I have the following MCVE:

#!/usr/bin/env python3

import pandas as pd

df = pd.DataFrame([True, False, True])

print("Whole DataFrame:")
print(df)

print("\nFiltered DataFrame:")
print(df[df[0] == True])


The output is the following, which I expected:

Whole DataFrame:
0
0 True
1 False
2 True

Filtered DataFrame:
0
0 True
2 True


Okay, but the PEP8 style seems to be wrong, it says: E712 comparison to True should be
if cond is True
or
if cond
. So I changed it to
is True
instead of
== True
but now it fails, the output is:

Whole DataFrame:
0
0 True
1 False
2 True

Filtered DataFrame:
0 True
1 False
2 True
Name: 0, dtype: bool


What is going on?

Answer

The catch here is that in df[df[0] == True], you are not comparing objects to True.

As the other answers say, == is overloaded in pandas to produce a Series instead of a bool as it normally does. [] is overloaded, too, to interpret the Series and give the filtered result. The code is essentially equivalent to:

series = df[0].__eq__(True)
df.__getitem__(series)

So, you're not violating PEP8 by leaving == here.


Essentially, pandas gives familiar syntax unusual semantics - that is what caused the confusion.

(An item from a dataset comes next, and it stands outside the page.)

0.1036, 0.6409], ["O", 0.6828, 0.8383, 0.615], ["O", 0.1687, 0.0375, 0.8483], ["N", 0.8762, 0.6619, 0.962], ["O", 0.5742, 0.4606, 0.6658], ["N", 0.1435, 0.1053, 0.7301], ["O", 0.3108, 0.1228, 0.9095], ["Hf", 0.3281, 0.035, 0.8243], ["O", 0.6092, 0.5113, 0.9047], ["Tb", 0.0418, 0.9151, 0.7662], ["Tb", 0.618, 0.6822, 0.6521], ["O", 0.6423, 0.3362, 0.9645], ["O", 0.0528, 0.5679, 0.6719], ["N", 0.9458, 0.6857, 0.7889]]}, "definitions": "The barrier for holes is the channel's valence edge less the insulator's, and that for electrons is the insulator's conduction edge less the channel's. By our own rule, the glass's valence edge passes over one filled level for every 20 anions, which in oxides usually puts it 0.2 to 0.7 eV under the highest, and with nitrogen can put it further. Its conduction edge passes over up to as many empty levels that are spread over fewer than ten atoms.", "run_times": ["r²SCAN and HSE06 on the channel's crystal in our DFT code (8 atoms): 8 s on 16 vCPUs (Intel Xeon).", "melt, quench and vibrations of the glass with PET-MAD, 6 runs (97 atoms): 1,606 to 2,038 s each on 4 vCPUs (AMD EPYC).", "r²SCAN relaxation of the glass in our DFT code, 6 runs (97 atoms): 397 to 690 s each on 16 vCPUs (AMD EPYC, Intel Xeon).", "levels of the glass in our DFT code, once with HSE06 and twice with dielectric-dependent PBE0, 6 runs (97 atoms): 275 to 906 s each on 16 vCPUs (AMD EPYC, Intel Xeon).", "melt and quench of the insulator on the channel with PET-MAD, 10 runs (276 atoms): 806 to 1,476 s each on 16 vCPUs (AMD EPYC, Intel Xeon).", "r²SCAN relaxation of the stack in our DFT code, 10 runs (372 atoms): 258 to 613 s each on 16 vCPUs (AMD EPYC, Intel Xeon)."]}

Accoring to Stroustroup (sec.3.3.3), operator overloading has been causing trouble due to this ever since its invention (and he had to think hard whether to include it into C++). Seeing even more abuse of it in C++, Gosling ran to the other extreme in Java, banning it completely, and that proved to be exactly that, an extreme.

As a conclusion, modern languages and code tend to have operator overloading but watch closely not to overuse it and for semantics to stay consistent.